Sunday, April 02, 2006

landscapes of the lost and found
Charles Sanders Peirce said that a man who gets up on the wrong side of the bed attributes wrong-sidedness to every object he meets, and it is true that moods imprint themselves on the objects one encounters during the day. But similarly objects too have the capacity to imprint themselves onto a person's moods. For instance if you encounter a gnarly object like some old ivy twisting round the boughs of a fallen tree, your thoughts are liable to become somewhat gnarly and twisty themselves.

How those feelings are grasped and representation in language can in turn influence ways of thinking and feeling. Thus, someone who writes on the top of a mountain is going to have something of the mountain in their writing, and conversely someone who writes in the tangle of a forest is going to have some of the forest in their writing.

Although here I think the point cannot be taken too far. Sometimes people write precisely for the reason that they want to escape where they are. Does a person who writes in front of blank walls produce blank writing? No. Does a person who writes in front of a computer monitor produce monitorish prose? Possibly???

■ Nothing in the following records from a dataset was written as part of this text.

V5MoFe4 (space group P4/mmm, No. 123) | DFT-PBEsol | K_0 234 GPa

{"compound": "BaPd2P2", "space_group": "I4/mmm", "system": "started as C2/m", "method": "rev-vdW-DF2", "relative energy vs. the P4/mmm polymorph [meV atom⁻¹]": -0.06}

| formula | symmetry | case | theory | remark | result |
|---|---|---|---|---|---|
| InAl4Sb5 | Imm2 | - | DFT-PBE | - | formation enthalpy -0.2 eV/atom |
| Ga2AlPAs2 | P3m1 | (11-20) surface, 4.0 Å film | DFT-PBE | - | ionization potential (IP) 5.5 eV |
| WMoN2 | P3m1 | - | SevenNet-l3i5 (machine-learned potential) | - | lowest optical phonon frequency at Γ (imaginary shown as negative) 60.73 cm-1 |
| WTaSe4 | - | nanosheet | DFT-PBEsol | doubtful | electronic DOS in a window of about ±0.4 eV centered on the Fermi energy 0.493 states/eV per atom |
GGA-PBEsol predicts that a (10-10)-oriented surface of trigonal CoNi2Al3 in P-3m1 (d_slab = 17.5 Å) has an electronic DOS in a window of about ±0.2 eV centered on the Fermi energy of 0.642 states/eV per atom. GGA-PBEsol gives orthorhombic Sr2PdO3 in Immm an atomic volume of 14.8 Å^3/atom. Experimentally, Sr2PdO3 (Immm) has a volume of 15.10 Å³/atom (diffraction). HSE06@PBE gives InSbGaAl2As5 in Cm a calculated VBM–CBM gap of 0.71 eV. GGA-PBEsol predicts that a (11-20)-oriented surface of rhombohedral YInAl2N4 in R3m (d_slab = 4.7 Å) has an average nearest-neighbor distance ⟨dNN⟩ of 1.926 Å, a film thickness measured between the outermost atomic centers of 4.324 Å and a shortest interatomic contact of 1.790 Å.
Computed values

[r²SCAN] Rb2HSeI [P21/m]: mean distance from the Rb site to its first shell of neighbours = 3.467 Å
[GGA-PBEsol] Rb4Pt2S2TeSe [Cm]: mean distance from the Rb site to its first shell of neighbours = 3.579 Å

compound	case	theory	remark	result
amorphous SiO2 with 4.1 OH per nm²	reaction O-H* + CoCp2 → O-Co(C5H5)* + CpH (CoCp2 = bis(cyclopentadienyl)cobalt), 1.45 nm² cell	rev-vdW-DF2//r2SCAN+rVV10	not checked against measurements; one patch of a glass that a learned potential made; other bonds change too; the slab has a lower form	reaction energy with the products still adsorbed, referenced to the separated reactants -0.50 eV
Si(100)-(2×1) surface with every surface dimer terminated by one H per atom	etch step (*Si)2Si(OH)2 + H2O2(g) → (*Si)Si(OH)3 + *Si(OH) (H2O2 breaking the Si-Si back bond; once the site has reacted with 1 H2O), 1.18 nm² slab cell	RPBE//r2SCAN+rVV10	not checked against measurements	reaction energy referenced to the separated reactants -3.78 eV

A friend of mine has taken to writing with a typewriter, and is eagerly advocating that I do the same; something about the percussive rhythm of the keys hammering out the prose that, apparently, leads to a punchier writing style. To write on the word processor is of course not really writing at all. For instance, I believe some Muslim clerics were charged with deciding whether is was allowable to word-process the Koran. The controversy was because it was forbidden that the word of God be tampered with in any way for instance with a spell checker – luckily, it was decided that the word of the Koran could not be said to be words at all until one pressed print.

Gnarly objects producing gnarly thoughts. This is the non-poetic justification for symbolism. For instance think of the mise en scène of Dr Caligari. Or when the hero of a fairy tale is lost in and alone and is described as running though a tangled landscape of thorns. This is the landscape of the lost. Just as the sweet grass picket fence cosy kitchen fire of fairy tale endings is the landscape of the found.

1 comment:

Guy said...

Hello Roderick,
Like your blog. A suggestion on comments useage: turn on word verification to prevent these irritating spammers.
When I spend time in my greenhouse my writing is all warm and fuzzy, when I work beneath the open sky my writing is wide open. So subliminal cues are definitely a force playing upon my subconscious, thanks for pointing that out. I wonder if the living world doesn't have a stronger influence on our words at times than the world of words itself does. I don't think I've ever noticed myself picking up verbal moods from other bloggers but a snowy day definitely makes my blog entries quieter.